Opposition parties looked poised last night to change a key government bill that provides for state-backed borrowing despite a presidential appeal to approve it as is and not risk making it unenforceable.
House finance committee chairman, Diko MP Angelos Votsis, said the committee had finished discussion of the bill and the plan was to put it to the vote on Friday.
Votsis signalled that the bill will be amended, despite the president’s appeal.
“That’s the government’s view, but we have a democracy and bills are approved by parliament,” he told the state broadcaster.
The Diko MP suggested however that any changes the opposition makes on Friday will not change the substance or the philosophy of the bill.
The party was looking to limit the amount of state-backed guarantees from €1.5bn to €1bn and possibly raise it later if all goes well.
But perhaps the most disputed change, which is also backed by other parties was to appoint the auditor-general as an observer to oversee implementation of the scheme.
Affording the auditor-general a role in the process is something the government does not want.
On Monday, during a meeting with party leaders at the presidential palace, Nicos Anastasiades said the government will not be making further changes to the scheme to help businesses and urged them not to make amendments themselves.
“The president has said that the government has submitted its final proposal to parliament and asked for no further amendments that either alter the character, the philosophy of the scheme, or render it completely unenforceable,” Finance Minister Constantinos Petrides said afterwards.
“We hope we eventually have a conclusion according to the president’s suggestions,” said the minister speaking before the House finance committee met later in the day.
During the meeting at the presidential palace, Petrides made an extensive presentation of the country’s economic state of affairs.
“So far there have been more than 57 measures to support the economy with a total fiscal cost in excess of €1.2bn-€1.3bn,” Petrides said.
The minister warned parties that the state’s resources were not inexhaustible, and they should not be making promises that could not be met or risk throwing the economy off course.
Petrides said the business world was expecting the scheme, adding that the debate should stop and have it approved.
Parties have made numerous proposals and amendments to the bill, which the government disagrees with.
One of the main obstacles has been Diko’s insistence to have the auditor-general oversee the loan process.
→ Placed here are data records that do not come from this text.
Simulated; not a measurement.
{"formula": "Ba2PrRuO6", "space_group": "C2/m", "property": "magnetic ground state among collinear orders", "method": {"name": "r²SCAN", "program": "our DFT code", "known_error": "On insulators without a U in our tests, it told rightly whether a magnet has a net moment or is an antiferromagnet in 124 of 135, missed measured ordered moments by 0.4 μB on average, and gave an order to 9 of 22 that really have none. Its competing phases and elements may have used any of our builds. Put on one zero, their energies agreed within 0.13 meV per atom in nine of ten, but about one magnetic run in fifty ended in another state."}, "notes": ["The moments are spins alone, and a site's is that within a sphere whose radius is about 0.4 of its atom's shortest bond. That holds only a third to three quarters of a 4d or 5d ion's spin.", "A label such as O2 counts that element's sites, in the structure's order.", "Pr is calculated as trivalent, with its 4f electrons held in the core, so their moment and levels are left out. Its PAW file is pslibrary's, regenerated with an added f projector that was set by agreement with VASP.", "Pr's filled 4f level can really lie above the anions' bands, and narrow the gap greatly."], "caution": "Some of these results are doubtful; see the notes after them.", "structure": {"cell": {"a": 10.426, "b": 6.018, "c": 6.074, "beta": 125.27}, "sites": [["Ba", "4i", 0.2482, 0, 0.7453], ["Pr", "2a", 0, 0, 0], ["Ru", "2d", 0, 0.5, 0.5], ["O", "4i", 0.273, 0, 0.2243], ["O", "8j", 0.0258, 0.2707, 0.2998]], "relaxed_in": "r²SCAN", "starting_structure": "a calculated one from the Materials Project"}, "values": {"magnetic_order_without_4f_moments": "antiferromagnetic", "kind_of_order_is_decided_in_this_method": true, "net_moment_without_4f_moments_μB_per_formula_unit": 0.0, "site_moments_without_4f_moments_μB": {"Ru": [1.6, -1.6], "O2": [0.1, -0.1], "O1": [0.1, -0.1]}, "list_of_orders": [{"order": "spins opposed in 2/3 of the Ru–Ru pairs at 6.02 Å, half at 6.05 Å and all at 6.08 Å", "energy_meV_per_magnetic_atom": -37}, {"order": "the ground state's order (spins opposed in 2/3 of the Ru–Ru pairs at 6.02 Å, all at 6.05 Å and none at 6.08 Å)", "energy_meV_per_magnetic_atom": -36}, {"order": "spins opposed in 2/3 of the Ru–Ru pairs at 6.02 Å, half at 6.05 Å and none at 6.08 Å", "energy_meV_per_magnetic_atom": -30}, {"order": "spins opposed in 2/3 of the Ru–Ru pairs at 6.02 Å, none at 6.05 Å and all at 6.08 Å", "energy_meV_per_magnetic_atom": -29}, {"order": "parallel spins", "energy_meV_per_magnetic_atom": 0}]}, "ground_state": {"method": "r²SCAN", "program": "our DFT code", "energy_above_hull_meV_per_atom": 0}, "notes_on_the_results": {"notes": ["By their coarse meshes of k-points, the list's energies can be several meV off.", "The crystal's relaxation began in space group P2_1/c with 20 atoms in the primitive cell, and ended within 0.03 Å of the higher symmetry of space group C2/m.", "Spins are opposed in 2/3 of the Ru–Ru pairs at 6.02 Å and in all at 6.05 Å. The spins form alternating (100) layers, 4.3 Å apart. With its spins parallel, the net moment is 3.00 μB per formula unit, which counts the spin outside the spheres too.", "No state is clearly lower than this one, of those found from nine collinear starts. The list's distances and energies, per Ru, are from rougher runs with fewer k-points, on the structure relaxed from parallel spins. With the two compared states relaxed and with the full k-points, this state lies 37 meV per Ru below parallel spins. The list leaves out further states, from −28 up.", "Without a U, the gap in r²SCAN of a compound with moments on an open d shell can be several times too narrow.", "The ground state leaves out spin–orbit coupling, which is strong on Ru, and can change or remove the moments, and with them the order and any gap."]}}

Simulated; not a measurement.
{"formula": "NiIn3Sn", "space_group": "C2/m", "property": "electric field gradients and quadrupole couplings", "method": {"name": "r²SCAN", "program": "our DFT code", "known_error": "In our tests on 74 crystals, 83 quadrupole couplings of various elements lay typically 10% from the measured ones, and within 25% four times in five, though small ones can be far off."}, "notes": ["The gradients are for atoms at rest. Vzz is the tensor's principal value of largest size. A coupling is the size of eQVzz/h, for the isotope's tabulated quadrupole moment Q (Stone, IAEA, INDC(NDS)-0833, 2021). A site's number counts its element's sites in the structure's order.", "Spin–orbit coupling is left out, which can move the gradients at and beside In and Sn. In our tests it moved some heavy elements' by next to nothing, and Bi's in Bi₂Se₃ by over half.", "The gradient at Ni is less sure than the known error says. In our repeats of gradients over 0.3 × 10²¹ V/m² that passed our other checks, our DFT code's and VASP's sizes differed by over a quarter at 17 of 48 sites of Ni and 12 of 44 of Ir, against 4% of all others.", "The remaining notes are on the crystal's structure and ground state.", "r²SCAN puts grey tin, the reference for Sn, about 0.1 eV per atom too far below white tin, the metal (against the real difference in Mehl et al., arXiv:2010.07168). So a metal's formation energy can be about 0.1 eV too high for each Sn atom, as our fit to measured intermetallics also finds, with a wide scatter. That changes its energy above the hull only where elemental Sn is a competing phase."], "caution": "Some of these results are doubtful; see the notes after them.", "structure": {"cell": {"a": 10.578, "b": 8.224, "c": 6.61, "beta": 128.07}, "sites": [["Ni", "4i", 0.2421, 0, 0.1212], ["In", "4i", 0.4519, 0, 0.6676], ["In", "8j", 0.2436, 0.3065, 0.2122], ["Sn", "4i", 0.0588, 0, 0.2761]], "relaxed_in": "r²SCAN", "starting_structure": "a calculated one from the Alexandria database"}, "values": {"sites": {"Ni": {"Vzz_1e21_V_per_m2": 0.73, "asymmetry": 0.35, "isotope": "61Ni", "quadrupole_coupling_size_MHz": 2.86, "highest_NQR_line_MHz": 1.46}, "In1": {"Vzz_1e21_V_per_m2": 12.9, "asymmetry": 0.66, "Vzz_axis": "along b", "isotope": "115In", "quadrupole_coupling_size_MHz": 241, "highest_NQR_line_MHz": 38.7}, "In2": {"Vzz_1e21_V_per_m2": 11.3, "asymmetry": 0.56, "Vzz_axis": "at 87° to its shortest bond (to Ni)", "isotope": "115In", "quadrupole_coupling_size_MHz": 210, "highest_NQR_line_MHz": 34.1}, "Sn": {"Vzz_1e21_V_per_m2": 11.7, "asymmetry": 0.5}}}, "ground_state": {"method": "r²SCAN", "program": "our DFT code", "energy_above_hull_meV_per_atom": 102, "magnetic_order": "none"}, "notes_on_the_results": {"notes": ["By Löwdin's projections, In1's p orbital along the axis of Vzz holds 0.54 electrons, and the two across it 0.67 each on average; In2's p orbital along the axis of Vzz holds 0.55 electrons, and the two across it 0.67 each on average. These counts move charge from anions to cations, so they compare only between sites with like neighbours, and to about 0.03 electron. In our tests an imbalance of under 0.2 electron followed the gradient poorly.", "At Ni and Sn, a coarser mesh of k-points may change the gradient by up to a quarter, or by 0.04 × 10²¹ V/m² where it is small."]}, "run_times": {"this_property": ["Our DFT code, r²SCAN single point with electric field gradients, 2 runs (10 atoms): 28 s (800 k-points) and 39 s (1,872 k-points) on 16 vCPUs.", "Our DFT code, r²SCAN single point (10 atoms, 360 k-points): 21 s on 16 vCPUs (AMD EPYC).", "Together these used 23 vCPU-minutes."]}}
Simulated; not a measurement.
{"formula": "Fe2IrB", "space_group": "Cmcm", "property": "electric field gradients and quadrupole couplings", "method": {"name": "r²SCAN", "program": "our DFT code", "known_error": "In our tests on 74 crystals, none a known magnet or with a U, 83 quadrupole couplings lay typically 10% from the measured ones, but small ones can be far off, and in four salts with nearly degenerate d orbitals Fe's Mössbauer splittings were mostly 1.6 to 3 times too large."}, "notes": ["The gradients are for atoms at rest. Vzz is the tensor's principal value of largest size. A coupling is the size of eQVzz/h, for the isotope's tabulated quadrupole moment Q (Stone, IAEA, INDC(NDS)-0833, 2021). The gradients are calculated with harder PAW data than usual, which can change the gradients at elements other than Ir by about a tenth.", "Spin–orbit coupling is left out, which can move the gradients at and beside Ir. In our tests it moved some heavy elements' by next to nothing, and Bi's in Bi₂Se₃ by over half.", "The gradient at Ir is less sure than the known error says. In our repeats of gradients over 0.3 × 10²¹ V/m² that passed our other checks, our DFT code's and VASP's sizes differed by over a quarter at 17 of 48 sites of Ni and 12 of 44 of Ir, against 4% of all others.", "The gradients are those of the magnetic state, whose order, uneven filling of the orbitals or slight distortion can give a site a gradient or an asymmetry that the structure's symmetry forbids. Where it makes a site's atoms differ, the largest is given. An NQR line leaves out the hyperfine field of that order, which would split it.", "The remaining notes are on the crystal's structure and ground state.", "r²SCAN puts the magnetic metals Cr, Fe and Co too low in energy beside many of their compounds, so one that has been made can seem unstable, most of all where that element is among its competing phases.", "r²SCAN can give a metal moments that are too large, or that the real one lacks, and can choose the wrong order."], "caution": "Some of these results are doubtful; see the notes after them.", "structure": {"cell": {"a": 2.843, "b": 8.631, "c": 7.011}, "sites": [["Fe", "8f", 0, 0.1435, 0.0608], ["Ir", "4c", 0, 0.4317, 0.25], ["B", "4c", 0, 0.7418, 0.25]], "relaxed_in": "r²SCAN", "starting_structure": "a calculated one from the Alexandria database"}, "values": {"sites": {"Fe": {"Vzz_1e21_V_per_m2": 1.21, "asymmetry": 0.83}, "B": {"Vzz_1e21_V_per_m2": -0.26, "asymmetry": 0.18, "isotope": "11B", "quadrupole_coupling_size_MHz": 0.253, "highest_NQR_line_MHz": 0.127}}}, "ground_state": {"method": "r²SCAN", "program": "our DFT code", "energy_above_hull_meV_per_atom": 50, "magnetic_order": "ferromagnetic"}, "notes_on_the_results": {"notes": ["By Löwdin's projections, Ir's d orbitals hold 7.97 electrons, and dxy + dx²−y² − (dxz + dyz)/2 − dz² is +0.10, with z along the axis of Vzz. These counts move charge from anions to cations, so they compare only between sites with like neighbours, and to about 0.03 electron. A positive imbalance makes Vzz more positive, but uneven p orbitals, which aren't counted, often outweigh it.", "At Fe and B, a coarser mesh of k-points may change the gradient by up to a quarter, or by 0.04 × 10²¹ V/m² where it is small.", "Where the asymmetry is near 1, Vzz's sign and axis say little."]}, "run_times": {"this_property": ["Our DFT code, r²SCAN single point with electric field gradients, 2 runs (8 atoms, spin-polarised, 800 eV cutoff): 93 s (2,160 k-points) and 2.7 min (4,704 k-points) on 16 vCPUs (AMD EPYC).", "Our DFT code, r²SCAN single point (8 atoms, 960 k-points, spin-polarised): 24 s on 16 vCPUs (AMD EPYC).", "Together these used 74 vCPU-minutes."]}}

The government opposes this, arguing that it is already under his remit to scrutinise state monies.
In an interview with Politis on Sunday, Anastasiades said the auditor has every right to scrutinise state expenditure, including the guarantees afforded by the government for loans to businesses.
“But to sit on a committee and decide on the loans essentially replaces the executive and becomes part of the decisions,” Anastasiasiades said.
The president stressed that he was not refusing the audit but to jointly decide with the auditor-general.
“In no other country, and I emphasise this, are there similar claims or participation.”
The scheme provides for €1.5bn in state-backed loans: €300m for small businesses with up to 10 staff, €1bn for small and medium enterprises, and €200m for larger entities.